Licensing of CAMs in Colorado is truly the fox watching over the henhouse and exemplifies why it is so difficult to bring trust and participation from citizens in our government. 

Thursday, April 9, 2015

HOA Manager Licensing Law Empty on Content and Enforcement

HB 13-1277, requiring HOA property managers (PMs) to be licensed by July 1, 2015 has fell victim to special interests.  As implemented, the law has turned into more of a fees collection, license testing and issuance business, and a promotional tool to sell educational courses than addressing abusive industry practices and providing consumer protection.

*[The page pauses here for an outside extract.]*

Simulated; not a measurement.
{"formula": "RbScF4", "space_group": "Cmcm", "property": "refractive index and optical absorption", "method": {"name": "r²SCAN by independent particles, moved to HSE06's gap, without excitons, local fields, phonons or spin–orbit coupling", "program": "dft", "known_error": "In our tests on 54 crystals with direct gaps over 1.2 eV, it missed the refractive index measured below the gap by 3% on average, while Abbe numbers were about a quarter too high, and absorption near the edge was often only half the measured."}, "notes": ["The onsets rest on HSE06's gap, which is too narrow in such halides, and leave out excitons, which lower a real edge and so take back part of that error. In our tests on five, that gap lay from 1.5 eV under the measured edge of absorption to 0.3 above it.", "The remaining notes are on the crystal's structure and ground state.", "The gap of a halide in r²SCAN is typically 25 to 35% too narrow, by our tests."], "structure": {"cell": {"a": 4.12, "b": 16.328, "c": 6.301}, "sites": [["Rb", "4c", 0, 0.3239, 0.25], ["Sc", "4c", 0, 0.0824, 0.25], ["F", "4a", 0, 0, 0], ["F", "4c", 0, 0.5754, 0.25], ["F", "8f", 0, 0.1691, 0.0362]], "relaxed_in": "r²SCAN", "starting_structure": "a calculated one from the Alexandria database"}, "values": {"refractive_index_at_long_wavelengths": 1.43, "electronic_permittivity": 2.04, "refractive_index_at_589_nm": 1.44, "refractive_index_at_589_nm_by_polarisation": {"along a": 1.42, "along b": 1.44, "along c": 1.45}, "birefringence_at_long_wavelengths": 0.024, "birefringence_at_589_nm": 0.025, "abbe_number": 86, "onset_of_direct_absorption_at_1_per_μm_eV": 8.95, "onset_above_band_gap_eV": 0.27, "onset_of_direct_absorption_at_10_per_μm_eV": 9.21, "direct_absorption_at_589_nm_per_μm": 0, "efficiency_of_an_ideal_solar_cell_0.5_μm_thick_by_direct_absorption_percent": 0.0}, "ground_state": {"method": "r²SCAN", "program": "dft", "energy_above_hull_meV_per_atom": 19, "magnetic_order": "none"}, "notes_on_the_results": {"notes": ["Every transition is moved up by 1.77 eV, which makes the least direct gap 8.69 eV, as in HSE06. That is also its band gap.", "The transition across r²SCAN's least direct gap, at Γ, is forbidden or nearly so: its Kane energy 2|p|²/m is under 0.01 eV. The first transition at that point whose mean Kane energy is 1 eV or more lies 0.66 eV higher.", "Some polarisation reaches 1 per μm at 8.91 eV, and at 9.22 eV all of them do, a spread of 0.31 eV. By axis, it is first reached at 9.22 eV along a, 9.14 eV along b and 8.91 eV along c.", "Up to 16 eV, the mean ε₂, smoothed by 0.1 eV, has peaks of 2.3 at 9.9 eV and 2.3 at 12.1 eV.", "The remaining notes are on the crystal's structure and ground state.", "Another structure of this formula, one from the Materials Project in space group Cmcm too but with its atoms arranged differently, lies 11 meV per atom below the crystal."]}, "run_times": {"this_property": ["HSE06 single point with band energies (12 atoms, 36 k-points, bands at 3 k-points): 11 s on 16 vCPUs (Intel Xeon).", "r²SCAN single point with independent-particle optics (12 atoms, 120 k-points, 60-point k-mesh for the optics, 107 bands, k·p interpolation between the k-points): 45 s on 4 vCPUs (Intel Xeon).", "r²SCAN single point with independent-particle optics (12 atoms, 120 k-points, 1 k-point for the optics, 42 empty bands): 15 s on 4 vCPUs (Intel Xeon).", "Together these used 6.9 vCPU-minutes."]}}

The law fails to explicitly require any PM to follow State HOA laws and the governing documents of the HOA managed.  It doesn’t require a PM who observes unlawful practices to pursue corrective action.  Licensing was intended to address abusive and unjustified fees charged by PMs through “full disclosure”.  DORA has defined as acceptable “full disclosure” to be a one line statement on home closing documents or a one liner buried in an HOA contract.  PMs will not be required to explain or justify fees or to issue a billing statement detailing charges.  Home owners, however, will continue to be required to pay fees no questions asked.  A further failing of this law is the resulting financial burden on the smallest of HOA PMs that has already resulted in business owners deciding to quit the business leaving such services unavailable to many smaller and rural HOAs.  As written and implemented, licensing will change little it was intended to correct and continue that which special interests did not want changed.

Footnote: even before the licensing law was fully implemented the Community Association Institute (CAI), whose members are the impetus for licensing, had private meetings with leadership in DORA and with legislators to craft a Bill to revise the licensing requirements. Not one thing in this proposed Bill addresses the deficiencies in ethics and rules, operating standards, disclosure of fees, or helping small HOA managers. It does include special exclusions for property manager licensing in some supervisory and executive positions (the very folks at the epicenter of industry abuse will now be immune from even the little accountability in the licensing law).